Exercise goal — From the line with "atomic magnetic moment" through the final line, transcribe the material below character for character; include no other lines.

------ Input data

{"formula": "TaNb3C2", "sg": "Pmn21", "case": "neutral C vacancy (next to 4 Nb and 2 Ta), 24-atom cell", "xc": "r2SCAN meta-GGA", "mean outward relaxation of the nearest neighbours around the defect [Å]": 0.036, "displacement d_max of the most displaced host atom [Å]": 0.069}
{"formula": "Mn5Co3", "sg": "No. 65", "case": "neutral Mn vacancy defect (VMn) (site 2 of 3), 32-atom cell", "xc": "DFT (PBEsol)", "remark": "doubtful", "mean outward relaxation of the nearest neighbours around the defect [Å]": -0.029, "displacement d_max of the most displaced host atom [Å]": 0.065}
{"formula": "PtNi6Ge", "sg": "No. 187", "case": "neutral Pt antisite on the Ni site (PtNi) (site 2 of 2), 24-atom cell", "xc": "DFT (PBEsol)", "mean outward relaxation of the nearest neighbours around the defect [Å]": 0.049, "displacement d_max of the most displaced host atom [Å]": 0.079}
{"formula": "MgHfFe4", "sg": "No. 216", "case": "neutral Hf antisite on the Mg site (HfMg), 24-atom cell", "xc": "DFT (PBEsol)", "mean outward relaxation of the nearest neighbours around the defect [Å]": 0.010, "displacement d_max of the most displaced host atom [Å]": 0.049}
{"formula": "In3AlAs4", "sg": "No. 38", "case": "neutral In antisite on the Al site (InAl), 32-atom cell", "xc": "r2SCAN meta-GGA", "mean outward relaxation of the nearest neighbours around the defect [Å]": 0.141, "displacement d_max of the most displaced host atom [Å]": 0.151}
{"formula": "La3Zn2Ga", "sg": "Cmmm", "case": "neutral La-on-Zn antisite, 24-atom cell", "xc": "r2SCAN meta-GGA", "mean outward relaxation of the nearest neighbours around the defect [Å]": 0.184, "displacement d_max of the most displaced host atom [Å]": 0.288}
{"formula": "InGa3P4", "sg": "No. 115", "case": "neutral P antisite on the In site (PIn), 32-atom cell", "xc": "HSE06 hybrid DFT", "mean outward relaxation of the nearest neighbours around the defect [Å]": -0.078, "displacement d_max of the most displaced host atom [Å]": 0.080}
{"formula": "Ca4MgSe5", "sg": "No. 166", "case": "neutral Ca vacancy defect (VCa) (site 1 of 2), 30-atom cell", "xc": "r2SCAN meta-GGA", "mean outward relaxation of the nearest neighbours around the defect [Å]": 0.060, "displacement d_max of the most displaced host atom [Å]": 0.067}
{"formula": "SrCoNiP2", "sg": "No. 119", "case": "neutral P antisite on the Ni site (PNi), 25-atom cell", "xc": "DFT (PBEsol)", "mean outward relaxation of the nearest neighbours around the defect [Å]": 0.056, "displacement d_max of the most displaced host atom [Å]": 0.442}
{"formula": "Pb4S2SeTe", "sg": "C2", "case": "neutral S-on-Se antisite, 32-atom cell", "xc": "r2SCAN meta-GGA", "mean outward relaxation of the nearest neighbours around the defect [Å]": -0.055, "displacement d_max of the most displaced host atom [Å]": 0.097}
{"formula": "HfTi2In", "sg": "No. 123", "case": "neutral Hf antisite on the In site (HfIn), 32-atom cell", "xc": "r2SCAN meta-GGA", "mean outward relaxation of the nearest neighbours around the defect [Å]": -0.013, "displacement d_max of the most displaced host atom [Å]": 0.020}
{"formula": "YIn6GaN8", "sg": "No. 111", "case": "neutral N vacancy defect (VN) (next to 3 In and 1 Y), 32-atom cell", "xc": "r2SCAN meta-GGA", "mean outward relaxation of the nearest neighbours around the defect [Å]": -0.086, "displacement d_max of the most displaced host atom [Å]": 0.100}
{"formula": "Ti3Te", "sg": "No. 223", "case": "neutral Ti antisite on the Te site (TiTe), 32-atom cell", "xc": "r2SCAN meta-GGA", "mean outward relaxation of the nearest neighbours around the defect [Å]": -0.055, "displacement d_max of the most displaced host atom [Å]": 0.058}
{"formula": "NbPdCu4", "sg": "No. 216", "case": "neutral Cu antisite on the Nb site (CuNb), 24-atom cell", "xc": "r2SCAN meta-GGA", "mean outward relaxation of the nearest neighbours around the defect [Å]": 0.001, "displacement d_max of the most displaced host atom [Å]": 0.101}
{"formula": "VHf4TaC6", "sg": "P1", "case": "neutral V-on-Hf antisite (site 3 of 4), 36-atom cell", "xc": "r2SCAN meta-GGA", "mean outward relaxation of the nearest neighbours around the defect [Å]": -0.043, "displacement d_max of the most displaced host atom [Å]": 0.076}
{"formula": "HfZrO4", "sg": "No. 109", "case": "neutral Hf vacancy defect (VHf), 48-atom cell", "xc": "r2SCAN meta-GGA", "remark": "doubtful: the result may have an error that comes from the set-up or the analysis", "mean outward relaxation of the nearest neighbours around the defect [Å]": 0.037}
{"compound": "ScGaF6", "space_group": "R-3", "method": "DFT-r2SCAN", "net spin moment [μ_B/atom]": 0.00}
{"compound": "Bi2O2S", "space_group": "I4/mmm", "method": "DFT (LDA)", "calculated energy band gap [eV]": 0.78}
{"compound": "cesium magnesium fluoride (Cs2MgF4)", "space_group": "#139", "method": "DFT-HSE06", "calculated direct gap Eg^dir [eV]": 8.76}
{"compound": "stannite-type Cu2ZnGeS4", "method": "DFT-HSE06", "calculated direct gap Eg^dir [eV]": 1.64, "expt.": "band gap 2.25 eV (stannite, 300 K, direct)"}
{"compound": "TaVH2Se4", "space_group": "#6", "method": "r2SCAN+rVV10", "V/N [Å^3/atom]": 16.1}
{"compound": "ArCr2CF2", "space_group": "#164", "method": "r2SCAN+rVV10", "density ρ [g/cm3]": 4.04, "energy above the lowest-energy combination of other phases [meV/atom]": 87, "cohesion energy [eV/atom]": 4.17}
{"compound": "intermetallic BaHgPb", "space_group": "#194", "method": "DFT-r2SCAN", "density ρ [g/cm3]": 8.47, "cohesion energy [eV/atom]": 2.41, "N(EF) [per eV per atom]": 0.069}
{"compound": "BaBiO2Cl", "space_group": "#63", "method": "DFT-HSE06", "calculated direct gap Eg^dir [eV]": 4.36, "calculated Eg (with SOC) [eV]": 4.06, "density ρ [g/cm3]": 6.18, "energy above the lowest-energy combination of other phases [meV/atom]": -51, "expt.": "band gap 3.71 eV (powder, UV-vis diffuse reflectance)"}
{"compound": "lutetium manganese iron oxide (Lu2MnFeO6)", "space_group": "#14", "method": "r2SCAN+U", "remark": "the magnetic order is undecided", "net spin moment [μ_B/atom]": 0.40}
{"compound": "LiInSi2O6", "space_group": "#9", "method": "DFT-r2SCAN", "density ρ [g/cm3]": 2.33, "energy above the lowest-energy combination of other phases [meV/atom]": 125, "cohesion energy [eV/atom]": 5.57}
{"compound": "potassium iron chromium oxide (KFeCr2O8)", "space_group": "#12", "method": "DFT-r2SCAN", "density ρ [g/cm3]": 3.01, "energy above the lowest-energy combination of other phases [meV/atom]": -38, "cohesion energy [eV/atom]": 4.82}
{"compound": "SrCa4O5", "space_group": "Immm", "method": "DFT-HSE06", "calculated energy band gap [eV]": 5.14}
{"compound": "RbCuS", "space_group": "P63/mmc", "method": "DFT-PBE", "net spin moment [μ_B/atom]": 0.00}
{"compound": "rubidium silver sulfide (RbAgS)", "space_group": "#63", "method": "DFT-r2SCAN", "formation energy from the elements [eV/atom]": -0.80}
{"compound": "BeVO2(AsO4)", "space_group": "#1", "method": "DFT-r2SCAN", "V/N [Å^3/atom]": 13.1}
{"compound": "VZn3", "space_group": "Pm-3m", "system": "(110) surface", "method": "DFT-r2SCAN", "electron work function [eV]": 4.22}
{"compound": "GdAs", "space_group": "Fm-3m", "method": "r2SCAN+rVV10", "modulus of elasticity in shear [GPa]": 55.9, "Young's modulus (Y) [GPa]": 136}
{"compound": "erbium molybdenum boride (ErMoB4)", "space_group": "#65", "method": "DFT-PBE", "density ρ [g/cm3]": 8.11, "N(EF) [per eV per atom]": 0.06}
{"compound": "cristobalite-type AlPO4", "space_group": "#82", "method": "DFT-PBE", "net spin moment [μ_B/atom]": 0.00}
{"compound": "potassium technetium chloride (KTcCl6)", "space_group": "#82", "method": "r2SCAN+rVV10", "largest atomic magnetic moment [μB]": 1.47, "magnetic polarization J [T]": 0.11, "E(lowest non-FM order) − E(FM) [meV per magnetic atom]": 6}
{"compound": "lithium mercury oxide (Li2HgO2)", "space_group": "#38", "method": "DFT-r2SCAN", "calculated energy band gap [eV]": 2.54}
{"compound": "lithium manganese titanium bromide (LiMnTiBr6)", "space_group": "#149", "method": "r2SCAN+U+rVV10", "density ρ [g/cm3]": 4.15, "energy above the lowest-energy combination of other phases [meV/atom]": -3}
{"compound": "uranium platinum arsenide (UPtAs)", "space_group": "#194", "system": "pH: 7", "method": "a Pourbaix diagram (r2SCAN, with tabulated energies of ions and oxides)", "ΔG_pbx (pH 7, 0 V) [eV/atom]": 1.22, "dissolved plus gaseous atom fraction on an O- and H-free basis (pH = 7, E = 0 V) [%]": 0.0, "volume of oxygen-bearing solid decomposition products relative to the original volume at 0 V and pH 7": 0.6}
{"compound": "intermetallic Y2IrHg", "space_group": "#225", "method": "DFT-PBE", "net spin moment [μ_B/atom]": 0.00}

------------

The answer —
{"compound": "potassium technetium chloride (KTcCl6)", "space_group": "#82", "method": "r2SCAN+rVV10", "largest atomic magnetic moment [μB]": 1.47, "magnetic polarization J [T]": 0.11, "E(lowest non-FM order) − E(FM) [meV per magnetic atom]": 6}
{"compound": "lithium mercury oxide (Li2HgO2)", "space_group": "#38", "method": "DFT-r2SCAN", "calculated energy band gap [eV]": 2.54}
{"compound": "lithium manganese titanium bromide (LiMnTiBr6)", "space_group": "#149", "method": "r2SCAN+U+rVV10", "density ρ [g/cm3]": 4.15, "energy above the lowest-energy combination of other phases [meV/atom]": -3}
{"compound": "uranium platinum arsenide (UPtAs)", "space_group": "#194", "system": "pH: 7", "method": "a Pourbaix diagram (r2SCAN, with tabulated energies of ions and oxides)", "ΔG_pbx (pH 7, 0 V) [eV/atom]": 1.22, "dissolved plus gaseous atom fraction on an O- and H-free basis (pH = 7, E = 0 V) [%]": 0.0, "volume of oxygen-bearing solid decomposition products relative to the original volume at 0 V and pH 7": 0.6}
{"compound": "intermetallic Y2IrHg", "space_group": "#225", "method": "DFT-PBE", "net spin moment [μ_B/atom]": 0.00}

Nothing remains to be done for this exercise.